We forget that people act the way they do because of reasons that (most of the time) have little to do with us.

So don’t jump to the conclusion that his mixed signals are a sign of his changing affections for you.

Those mixed signals say a lot more about his current focus than they do about you or your relationship.

Mixed Signal Reason #1.
He doesn’t want to blow it.

If a guy likes you, he should say so.

He should make his feelings known!

But most guys out there believe that’s a BAD idea.

When you tell someone how you feel right away, you put them off.

Often, when a guy likes someone, he doesn’t want to “jinx it.”

So he deliberately holds himself back. He doesn’t want to sabotage this thing you’ve got going. He doesn’t want to put pressure on you.

Plus, a lot of guys aren’t as socially confident as they’d like to be.

They’re worried about rejection.

They assume women prefer guys who are aloof and unavailable.

So they battle between wanting to pursue you and wanting to appear as if they’ve got busy lives and aren’t thinking about you at all.

Try this: Give him positive feedback. If he asks you out, reciprocate by asking him to do something with you next time. Tell him how much you enjoy seeing his texts. As he realizes you’re open to something more with him, he’ll feel freer to make his feelings known.

Mixed Signal Reason #2.
He doesn’t want a relationship.

When he spends time with you, he seems to really enjoy it.

But then you don’t hear from him for a week…

Or he books up his weekends with activities with his buddies…

Or he shuts down and doesn’t have much to say about what’s going on in his life.

It feels like he doesn’t have much room in his life for you.

And that may be the case.

Sometimes guys give you mixed signals because they’re not looking for a relationship.

They want someone around to have fun with, but they’re quite happy to go back home to their bachelor lives.

Sometimes these guys don’t even realize you want more.

They think you’re perfectly happy with the occasional fun date, because they assume you feel the same way they do. You have your life, and he has his life, and sometimes you meet up and have fun, but you don’t owe each other anything.

Try this: Ask him what his ideal life would look like.

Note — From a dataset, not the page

According to ML-r2SCAN+U shifted to the HSE06 gap, rhombohedral Ac2MgVO6 in R-3, #148 has a direct-transition absorption coefficient α(589 nm) of 0.0 per μm. According to ML-r2SCAN+rVV10 shifted to the HSE06 gap, RbTlIn2Se4 in P4/mmm has a direct-transition absorption coefficient α(589 nm) of 0.1 per μm. At the ML-r2SCAN shifted to the HSE06 gap level, cubic InTaF6 in Fm-3m, #225 shows a direct-transition absorption coefficient α(589 nm) of 0.0 per μm. At the ML-r2SCAN shifted to the HSE06 gap level, orthorhombic Al2NiF8 in I222, #23 shows a direct-transition absorption coefficient α(589 nm) of 0.0 per μm. At the ML-r2SCAN+U shifted to the HSE06 gap level, monoclinic Co6O7Br5 in C2, #5 shows a direct-transition absorption coefficient α(589 nm) of 10.5 per μm. According to ML-r2SCAN+rVV10 shifted to the HSE06 gap, monoclinic K2ZnI4 in P2_1, #4 has a direct-transition absorption coefficient α(589 nm) of 0.0 per μm. According to ML-r2SCAN+rVV10 shifted to the HSE06 gap, rhombohedral TlSrTeBr in R3m, #160 has a direct-transition absorption coefficient α(589 nm) of 0.0 per μm. At the ML-r2SCAN shifted to the HSE06 gap level, monoclinic La4Cu3WO12 in P2_1/m, #11 shows a direct-transition absorption coefficient α(589 nm) of 0.0 per μm. At the ML-r2SCAN shifted to the HSE06 gap level, Rb4Pa3TaO12 in Im-3m shows a direct-transition absorption coefficient α(589 nm) of 0.0 per μm. At the ML-r2SCAN shifted to the HSE06 gap level, monoclinic AlCuAg2Hg2Mo2O11 in P2_1, #4 shows a direct-transition absorption coefficient α(589 nm) of 0.0 per μm. At the ML-r2SCAN+rVV10 shifted to the HSE06 gap level, triclinic CsOsH2Br8 in P-1, #2 shows a direct-transition absorption coefficient α(589 nm) of 15.4 per μm. According to ML-r2SCAN+rVV10 shifted to the HSE06 gap, P7H6N2S in P21/m has a direct-transition absorption coefficient α(589 nm) of 0.0 per μm. At the ML-r2SCAN+U+rVV10 shifted to the HSE06 gap level, triclinic C6H18Mn2O16 in P-1, #2 shows a direct-transition absorption coefficient α(589 nm) of 0.0 per μm. At the ML-r2SCAN+U shifted to the HSE06 gap level, rhombohedral Li2MnGe3O8 in R-3m, #166 shows a direct-transition absorption coefficient α(589 nm) of 0.0 per μm. According to ML-r2SCAN+rVV10 shifted to the HSE06 gap, SrPb2UO6 in R3 has a direct-transition absorption coefficient α(589 nm) of 0.0 per μm. According to ML-r2SCAN+rVV10 shifted to the HSE06 gap, orthorhombic Fr5Nd10Cu3Ag2Se20 in Cmcm, #63 has a direct-transition absorption coefficient α(589 nm) of 0.2 per μm. According to ML-r2SCAN+rVV10 shifted to the HSE06 gap, B14H14ClN3O2 in P21 has a direct-transition absorption coefficient α(589 nm) of 0.0 per μm. According to ML-r2SCAN+rVV10 shifted to the HSE06 gap, Rb2CaCdP2 in Ibam has a direct-transition absorption coefficient α(589 nm) of 0.5 per μm. At the ML-r2SCAN+rVV10 shifted to the HSE06 gap level, Fr2SrCeS4 in P2/m shows a direct-transition absorption coefficient α(589 nm) of 0.0 per μm. At the ML-r2SCAN shifted to the HSE06 gap level, orthorhombic Y2Ti3O9 in Pmc2_1, #26 shows a direct-transition absorption coefficient α(589 nm) of 0.0 per μm. According to ML-r2SCAN+rVV10 shifted to the HSE06 gap, Ba8Sb3AsI4 in R-3m has a direct-transition absorption coefficient α(589 nm) of 9.4 per μm. According to ML-r2SCAN+rVV10 shifted to the HSE06 gap, orthorhombic ZrGeO3 in Pnma, #62 has a direct-transition absorption coefficient α(589 nm) of 0.0 per μm. According to ML-r2SCAN+rVV10 shifted to the HSE06 gap, tetragonal Cs6Tl2Po3W9Cl33 in I4_1/amd, #141 has a direct-transition absorption coefficient α(589 nm) of 0.7 per μm. According to ML-r2SCAN+rVV10 shifted to the HSE06 gap, tetragonal Cs2TcI5F in I4mm, #107 has a direct-transition absorption coefficient α(589 nm) of 1.7 per μm. At the ML-r2SCAN+rVV10 shifted to the HSE06 gap level, C20H16N4O4 in P-1 shows a direct-transition absorption coefficient α(589 nm) of 0.0 per μm. According to ML-r2SCAN+rVV10 shifted to the HSE06 gap, CsAgTiS3 in P21 has a direct-transition absorption coefficient α(589 nm) of 2.2 per μm. At the ML-r2SCAN+U shifted to the HSE06 gap level, tetragonal Ca6ZnFeO8 in P4/mmm, #123 shows a direct-transition absorption coefficient α(589 nm) of 0.0 per μm. At the ML-r2SCAN shifted to the HSE06 gap level, langbeinite K2Mg2(SO4)3 shows a direct-transition absorption coefficient α(589 nm) of 0.0 per μm. According to ML-r2SCAN+rVV10 shifted to the HSE06 gap, ZnIn2Te3O in P1 has a direct-transition absorption coefficient α(589 nm) of 5.6 per μm. At the ML-r2SCAN+rVV10 shifted to the HSE06 gap level, triclinic Li20H26N4NiO8 in P-1, #2 shows a direct-transition absorption coefficient α(589 nm) of 0.0 per μm. According to ML-r2SCAN shifted to the HSE06 gap, orthorhombic SrCa9Y2HfN10 in Cmcm, #63 has a direct-transition absorption coefficient α(589 nm) of 0.6 per μm. At the ML-r2SCAN shifted to the HSE06 gap level, trigonal InNaSeF6 in P312, #149 shows a direct-transition absorption coefficient α(589 nm) of 0.0 per μm.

Then pay attention to whether there’s a woman intricately woven into his daily life in that scenario. If a committed relationship is absent, then you know he’s not looking for love.

Mixed Signal Reason #3.
He’s deliberately holding you at arm’s length.

Some men know how to make women fall all over them.

They use a technique called intermittent reinforcement.

It works like this:

Sometimes, he treats her like the love of his life. Other times, he treats her like someone annoying who’s demanding too much of him.

She never knows what to expect. She can’t stop herself from trying to figure out what he wants so that she can be that woman, and he’ll transform into Prince Charming and never treat her badly again.

Ever been with a guy like that?

He gives you just enough positive reinforcement to keep you hopeful, but just enough distance so that you never feel confident in his affections.

Those guys are not good relationship material.

They don’t want the intimacy, consistency, and security that are the hallmark of healthy relationships.

Try this: When he treats you badly, walk away. Set clear boundaries around what you expect. If he’s not capable of the work of loving—which involves respect, appreciation, and commitment—then let him play games with someone else.